THINGS TO DO:
1. According to the page on Kafka Backup Operator metrics, which port does the /readyz endpoint use?
2. List every metric name that appears under "Backup Metrics" on the page on Kafka Backup Operator metrics.

EXTRACTED TEXT:
_ _ _ _ _ _ _

Skip to main content

Metrics

The OSO Kafka Backup Operator exposes Prometheus metrics for monitoring backup operations.

Endpoints

EndpointPortDescription
/metrics8080Prometheus metrics
/healthz8081Liveness probe
/readyz8081Readiness probe

Enabling Metrics

Helm Configuration

metrics:
enabled: true
port: 8080
path: /metrics

serviceMonitor:
enabled: true
namespace: monitoring
interval: 30s
labels:
release: prometheus

ServiceMonitor

When serviceMonitor.enabled: true, a ServiceMonitor is created:

apiVersion: monitoring.coreos.com/v1
kind: ServiceMonitor
metadata:
name: kafka-backup-operator
namespace: monitoring
labels:
release: prometheus
spec:
selector:
matchLabels:
app.kubernetes.io/name: kafka-backup-operator
namespaceSelector:
matchNames:
- kafka-backup
endpoints:
- port: metrics
interval: 30s
path: /metrics

Metrics Reference

Operator Metrics

Reconciliation Metrics

MetricTypeDescription
kafka_backup_operator_reconciliations_totalCounterTotal reconciliation attempts
kafka_backup_operator_reconciliation_errors_totalCounterTotal reconciliation errors
kafka_backup_operator_reconciliation_duration_secondsHistogramReconciliation duration

Labels:

  • controller: Controller name (backup, restore, offset_reset, offset_rollback)
  • namespace: Resource namespace
  • name: Resource name

Queue Metrics

MetricTypeDescription
kafka_backup_operator_workqueue_depthGaugeCurrent queue depth
kafka_backup_operator_workqueue_adds_totalCounterItems added to queue
kafka_backup_operator_workqueue_retries_totalCounterItem retries

Backup Metrics

MetricTypeDescription
kafka_backup_backups_totalCounterTotal backup operations
kafka_backup_backup_duration_secondsHistogramBackup duration
kafka_backup_backup_size_bytesGaugeLast backup size
kafka_backup_backup_records_totalCounterRecords backed up
kafka_backup_last_successful_backup_timestampGaugeTimestamp of last success

Labels:

  • backup_name: KafkaBackup resource name
  • namespace: Resource namespace
  • outcome: success, failure

Restore Metrics

MetricTypeDescription
kafka_backup_restores_totalCounterTotal restore operations
kafka_backup_restore_duration_secondsHistogramRestore duration
kafka_backup_restore_records_totalCounterRecords restored
kafka_backup_last_successful_restore_timestampGaugeTimestamp of last success

Labels:

  • restore_name: KafkaRestore resource name
  • namespace: Resource namespace
  • outcome: success, failure

Offset Reset Metrics

MetricTypeDescription
kafka_backup_offset_resets_totalCounterTotal offset reset operations
kafka_backup_offset_reset_duration_secondsHistogramReset duration
kafka_backup_offset_reset_groups_totalCounterConsumer groups reset

Labels:

  • reset_name: KafkaOffsetReset resource name
  • namespace: Resource namespace
  • strategy: earliest, latest, timestamp, offset, header_based
  • outcome: success, failure

Resource Status Metrics

MetricTypeDescription
kafka_backup_resource_statusGaugeResource status (1=ready, 0=not ready)

_ _ _ _ _ _ _

DATASET EXCERPTS:

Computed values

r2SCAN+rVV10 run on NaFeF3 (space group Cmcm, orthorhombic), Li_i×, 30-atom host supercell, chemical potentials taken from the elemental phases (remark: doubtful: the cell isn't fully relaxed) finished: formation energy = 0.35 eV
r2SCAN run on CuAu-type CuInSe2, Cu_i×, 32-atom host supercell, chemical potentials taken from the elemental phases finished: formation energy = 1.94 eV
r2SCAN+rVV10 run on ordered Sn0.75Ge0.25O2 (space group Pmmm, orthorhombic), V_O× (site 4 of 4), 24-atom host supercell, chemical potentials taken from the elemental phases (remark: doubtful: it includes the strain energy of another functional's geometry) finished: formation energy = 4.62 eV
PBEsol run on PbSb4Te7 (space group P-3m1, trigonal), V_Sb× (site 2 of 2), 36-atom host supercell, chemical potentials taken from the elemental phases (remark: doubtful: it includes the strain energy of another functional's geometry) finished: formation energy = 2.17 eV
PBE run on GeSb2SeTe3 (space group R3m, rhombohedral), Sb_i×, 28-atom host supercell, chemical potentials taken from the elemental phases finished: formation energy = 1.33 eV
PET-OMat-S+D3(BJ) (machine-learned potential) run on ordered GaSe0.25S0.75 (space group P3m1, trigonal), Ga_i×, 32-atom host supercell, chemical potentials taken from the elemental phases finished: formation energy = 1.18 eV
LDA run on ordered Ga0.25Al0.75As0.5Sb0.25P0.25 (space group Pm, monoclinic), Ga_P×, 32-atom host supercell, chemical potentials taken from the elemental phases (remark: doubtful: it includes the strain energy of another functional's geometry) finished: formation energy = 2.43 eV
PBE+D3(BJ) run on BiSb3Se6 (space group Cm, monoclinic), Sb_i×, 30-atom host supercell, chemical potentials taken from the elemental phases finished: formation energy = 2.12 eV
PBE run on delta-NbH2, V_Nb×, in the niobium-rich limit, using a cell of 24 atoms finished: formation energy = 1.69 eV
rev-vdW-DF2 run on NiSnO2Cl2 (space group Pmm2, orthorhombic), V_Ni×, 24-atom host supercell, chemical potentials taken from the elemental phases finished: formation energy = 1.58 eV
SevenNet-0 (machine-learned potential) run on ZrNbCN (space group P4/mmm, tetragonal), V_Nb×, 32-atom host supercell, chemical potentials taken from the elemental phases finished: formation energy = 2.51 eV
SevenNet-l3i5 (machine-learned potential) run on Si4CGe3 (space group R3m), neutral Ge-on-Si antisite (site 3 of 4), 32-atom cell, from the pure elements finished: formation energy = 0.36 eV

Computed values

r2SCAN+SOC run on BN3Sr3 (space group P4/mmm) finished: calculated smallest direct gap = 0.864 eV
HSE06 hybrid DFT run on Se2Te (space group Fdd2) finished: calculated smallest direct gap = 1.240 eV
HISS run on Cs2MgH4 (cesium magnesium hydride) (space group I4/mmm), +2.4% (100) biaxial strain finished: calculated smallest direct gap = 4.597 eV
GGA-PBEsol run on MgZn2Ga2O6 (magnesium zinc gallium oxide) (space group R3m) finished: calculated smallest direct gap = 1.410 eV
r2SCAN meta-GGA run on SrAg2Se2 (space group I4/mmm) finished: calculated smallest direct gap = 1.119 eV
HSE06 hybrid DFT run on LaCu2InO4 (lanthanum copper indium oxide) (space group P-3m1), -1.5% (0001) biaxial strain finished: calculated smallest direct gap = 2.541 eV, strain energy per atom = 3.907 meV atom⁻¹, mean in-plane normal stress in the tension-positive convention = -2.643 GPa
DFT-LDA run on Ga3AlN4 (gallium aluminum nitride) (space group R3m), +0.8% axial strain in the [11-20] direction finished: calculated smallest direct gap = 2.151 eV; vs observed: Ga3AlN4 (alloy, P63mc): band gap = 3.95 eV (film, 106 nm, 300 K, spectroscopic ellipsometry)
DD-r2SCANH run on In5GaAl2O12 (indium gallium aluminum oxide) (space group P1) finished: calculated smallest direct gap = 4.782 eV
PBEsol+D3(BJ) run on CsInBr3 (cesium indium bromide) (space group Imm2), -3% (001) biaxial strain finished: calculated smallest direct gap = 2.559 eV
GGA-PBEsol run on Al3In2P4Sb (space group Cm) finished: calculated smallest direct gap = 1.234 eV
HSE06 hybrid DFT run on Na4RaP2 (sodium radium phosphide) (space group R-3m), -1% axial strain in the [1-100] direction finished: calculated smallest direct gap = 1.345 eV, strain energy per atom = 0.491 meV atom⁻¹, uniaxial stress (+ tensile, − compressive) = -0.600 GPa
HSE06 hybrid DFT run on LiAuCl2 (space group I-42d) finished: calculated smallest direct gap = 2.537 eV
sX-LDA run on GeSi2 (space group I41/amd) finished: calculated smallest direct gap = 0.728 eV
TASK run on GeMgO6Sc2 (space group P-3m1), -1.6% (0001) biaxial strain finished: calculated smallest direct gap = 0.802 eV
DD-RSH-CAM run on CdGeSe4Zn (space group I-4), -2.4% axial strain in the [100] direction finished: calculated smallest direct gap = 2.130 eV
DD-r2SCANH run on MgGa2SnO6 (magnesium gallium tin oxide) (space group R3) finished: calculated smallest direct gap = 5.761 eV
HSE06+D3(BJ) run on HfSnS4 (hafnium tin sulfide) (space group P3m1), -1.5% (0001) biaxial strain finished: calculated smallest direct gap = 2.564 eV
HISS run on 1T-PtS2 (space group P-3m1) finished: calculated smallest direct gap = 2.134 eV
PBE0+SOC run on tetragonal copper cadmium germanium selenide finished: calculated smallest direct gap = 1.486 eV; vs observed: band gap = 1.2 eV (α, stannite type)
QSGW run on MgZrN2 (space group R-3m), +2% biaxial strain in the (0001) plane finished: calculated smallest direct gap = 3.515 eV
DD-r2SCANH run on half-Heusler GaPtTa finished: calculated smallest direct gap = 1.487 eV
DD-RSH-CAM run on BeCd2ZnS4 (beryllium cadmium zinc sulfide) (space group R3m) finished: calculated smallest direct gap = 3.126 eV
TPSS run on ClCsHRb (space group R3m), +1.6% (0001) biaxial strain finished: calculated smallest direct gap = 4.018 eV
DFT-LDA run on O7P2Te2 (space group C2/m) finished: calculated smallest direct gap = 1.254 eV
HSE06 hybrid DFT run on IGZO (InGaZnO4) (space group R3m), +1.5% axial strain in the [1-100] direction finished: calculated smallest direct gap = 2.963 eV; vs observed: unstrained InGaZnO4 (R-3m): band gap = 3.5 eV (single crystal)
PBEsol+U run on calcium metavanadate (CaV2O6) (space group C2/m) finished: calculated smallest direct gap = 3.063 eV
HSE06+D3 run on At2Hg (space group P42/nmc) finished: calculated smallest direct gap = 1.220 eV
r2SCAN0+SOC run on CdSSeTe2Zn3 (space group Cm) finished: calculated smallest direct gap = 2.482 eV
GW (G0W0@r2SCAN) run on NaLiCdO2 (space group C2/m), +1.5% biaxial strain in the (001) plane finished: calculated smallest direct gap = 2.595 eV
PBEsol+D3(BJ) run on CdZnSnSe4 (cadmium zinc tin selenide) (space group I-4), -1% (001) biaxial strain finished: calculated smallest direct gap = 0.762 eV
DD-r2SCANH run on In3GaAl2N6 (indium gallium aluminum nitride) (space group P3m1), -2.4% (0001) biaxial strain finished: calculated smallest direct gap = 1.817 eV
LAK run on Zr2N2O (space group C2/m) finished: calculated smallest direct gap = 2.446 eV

_ _ _ _ _ _ _

SOLVED TASKS:
1. 8081

2.
- kafka_backup_backups_total
- kafka_backup_backup_duration_seconds
- kafka_backup_backup_size_bytes
- kafka_backup_backup_records_total
- kafka_backup_last_successful_backup_timestamp